As Sinn Fein’s Daithi Doolan sees it, the stackable units have the potential to counter complaints about where rapid-build homes have been put so far.

“It actually answers some of the concerns that people have been talking about in the last 12 months,” said Doolan. “They won’t just be in working-class suburbs. We’re now going to put smaller units in the inner-city.”

“You’ll occupy sites that are currently only open for anti-social behaviour,” he said.

Unanswered Questions

Even as the council pushed forward with new projects, though, there are still unanswered questions about the first round of rapid-build housing built by Western Building Systems in Poppintree earlier this year.

“I’m supportive of rapid-build, and the quicker we get it built,” said Sinn Fein Councillor Criona Ni Dhalaigh at Friday’s meeting. “But I’m also concerned because so far it hasn’t been very positive in that delay after delay after delay. Are we sure that we have this right now?”

The council has yet to release a cost-benefit analysis explaining how the decision to build rapid-build homes compares to other options — like building traditional homes or acquiring more existing homes than they already are. And we still don’t know the final bill for the housing in Poppintree, Ballymun.

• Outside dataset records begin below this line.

* Cu, uniaxially strained by +2% along [001]: HISS density of states within about 0.2 eV of the Fermi level 0.209 states/eV per atom, mean Fermi velocity 15.55 10⁵ m/s
* rock salt ScP (Fm-3m): MS2 density of states within about 0.2 eV of the Fermi level 0.102 states/eV per atom
* CuNiZn<sub>2</sub> (P4/mmm): HSE06 density of states within about 0.2 eV of the Fermi level 0.319 states/eV per atom, mean Fermi velocity 8.318 10⁵ m/s
* MgHg<sub>2</sub>O<sub>3</sub> (Immm): PBEsol density of states within about 0.2 eV of the Fermi level 0.191 states/eV per atom, shear modulus (Hill average) 14.18 GPa, Young's modulus (Hill average) 40.74 GPa, Poisson's ratio (Hill average) 0.436, longitudinal speed of sound in a polycrystal 3.511 km/s, transverse speed of sound in a polycrystal 1.179 km/s
* LaNiCuSi (P-6m2): HSE06 density of states within about 0.2 eV of the Fermi level 0.554 states/eV per atom
* SnSbTe<sub>3</sub> (P2<sub>1</sub>/m), cell parameters taken from GeSbTe<sub>3</sub>: r²SCAN+rVV10 (remark: doubtful) density of states within about 0.2 eV of the Fermi level 0.404 states/eV per atom
* CaRh<sub>2</sub>O<sub>6</sub> (P-31m): PBEsol density of states within about 0.2 eV of the Fermi level 0.817 states/eV per atom, spin polarisation near the Fermi level 38.83 %, shear modulus (Hill average) 42.33 GPa, Young's modulus (Hill average) 111.4 GPa, elastic constant C11 223.4 GPa, elastic constant C12 128.3 GPa
* Mg3Co2Cu (Cmmm): r²SCAN+rVV10 density of states within about 0.2 eV of the Fermi level 0.418 states/eV per atom
* Ce<sub>2</sub>O<sub>2</sub>Se (P-3m1): PBEsol density of states within about 0.2 eV of the Fermi level 2.217 states/eV per atom, spin polarisation near the Fermi level 88.73 %, largest spin moment on one atom 0.858 μB
* TiRhNi<sub>2</sub> (I4/mmm), cell parameters taken from TiRhCu<sub>2</sub>: LDA density of states within about 0.2 eV of the Fermi level 1.251 states/eV per atom, mean Fermi velocity 1.812 10⁵ m/s, spin polarisation near the Fermi level -19.32 %, largest spin moment on one atom 0.312 μB
* HfZr<sub>2</sub>Cu (P4/mmm): HSE06 density of states within about 0.2 eV of the Fermi level 0.577 states/eV per atom, mean Fermi velocity 3.186 10⁵ m/s, shear modulus (Hill average) 54.99 GPa, Young's modulus (Hill average) 140.6 GPa, elastic constant C11 185.3 GPa, elastic constant C12 55.34 GPa
* Ti2Te (P63/mmc): HSE06 density of states within about 0.2 eV of the Fermi level 0.483 states/eV per atom
* Lu6AlGaN2 (Fm-3m), on the lattice of Sc6AlGaN2: rMS-RPBEl density of states within about 0.2 eV of the Fermi level 0.314 states/eV per atom
* Lu<sub>2</sub>TeS (R3m): LDA (remark: doubtful: the average over energy may be far from the value at the Fermi level itself, and can even change the other way) density of states within about 0.2 eV of the Fermi level 0.162 states/eV per atom
* Pd2AgZn (Fm-3m), at 4 GPa: MS2 density of states within about 0.2 eV of the Fermi level 0.172 states/eV per atom, mean Fermi velocity 10.12 10⁵ m/s
* TaWS<sub>3</sub>Te (P3m1), uniaxially strained by +2% along [1-100]: TASK density of states within about 0.2 eV of the Fermi level 0.400 states/eV per atom
* TiCu<sub>2</sub>Al<sub>3</sub> (P4/mmm): PBEsol density of states within about 0.2 eV of the Fermi level 0.391 states/eV per atom, shear modulus (Hill average) 66.85 GPa, Young's modulus (Hill average) 170.8 GPa, elastic constant C11 200.3 GPa, elastic constant C12 80.65 GPa, elastic constant C13 108.0 GPa
* IrPdCuGa (F-43m), +2% biaxial strain in the (001) plane: SOGGA density of states within about 0.2 eV of the Fermi level 0.347 states/eV per atom, mean Fermi velocity 5.771 10⁵ m/s, energy relative to the unstrained cell 6.264 meV/atom, mean in-plane stress, positive in tension 4.120 GPa
* RuRh<sub>2</sub>Ag (P4/mmm): LDA density of states within about 0.2 eV of the Fermi level 0.912 states/eV per atom, mean Fermi velocity 4.571 10⁵ m/s
* Sn2Cu (C2/c): PBEsol density of states within about 0.2 eV of the Fermi level 0.426 states/eV per atom, Drude plasma energy (mean over directions) 7.256 eV, resistivity times mean free path, ρλ (mean over directions) 10.20 10⁻¹⁶ Ω m²
* Mo<sub>2</sub>CrMn<sub>3</sub> (R-3m), (0001) biaxial strain, ε = -0.5%: r²SCAN+rVV10 density of states within about 0.2 eV of the Fermi level 1.361 states/eV per atom, energy relative to the unstrained cell 0.779 meV/atom, mean in-plane stress, positive in tension -2.364 GPa
* CoFeSb (P4/nmm): HISS density of states within about 0.2 eV of the Fermi level 0.282 states/eV per atom, spin polarisation near the Fermi level -11.44 %, largest spin moment on one atom 3.246 μB
* Hf<sub>2</sub>Cr<sub>3</sub>Mn (R-3m): r²SCAN+rVV10 density of states within about 0.2 eV of the Fermi level 0.575 states/eV per atom
* rock salt ZrN (Fm-3m), uniaxially strained by -2.4% along [001]: HSEsol density of states within about 0.2 eV of the Fermi level 0.262 states/eV per atom, mean Fermi velocity 12.41 10⁵ m/s, energy relative to the unstrained cell 14.23 meV/atom, uniaxial stress, positive in tension -16.49 GPa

“When the final account is agreed, we will provide you with the costs in relation to Ballymun,” said Anthony Flynn, the executive manager of the council’s housing department.

“The dispute resolution process has been enacted by the contractor,” said Flynn. The council is going to conciliation, and it might go to arbitration. “An arbitrator will agree what the final cost will be. That’s where it’s at at this minute, unfortunately, but we’re in dispute at this time.”

The head of the housing committee, Sinn Fein’s Daithi Doolan, said the council can’t afford to sit back and do nothing, despite the difficulties. “We’re always learning from making mistakes but the emergency is so great that we need to press on,” he said.

Also, the modular housing in Cherry Orchard has, so far, been quite successful, said Doolan. “The houses in the area actually see it as part of the solution to tackling anti-social housing in the area.”

The dispute over the Poppintree rapid-build homes is not the first one the government and Western Building Systems have had over a contract. The Office for Public Works is currently involved in legal proceedings that relate to a project built by Western Building Systems.

In 2009, the National Standards Authority of Ireland (NSAI) carried out an inspection of Whitehall College of Further Education, which had been designed and built by Western Building Systems.

The NSAI and the Office of Public Works both refused to release a copy of the inspection report under the Freedom of Information Act, though, because of an ongoing legal process.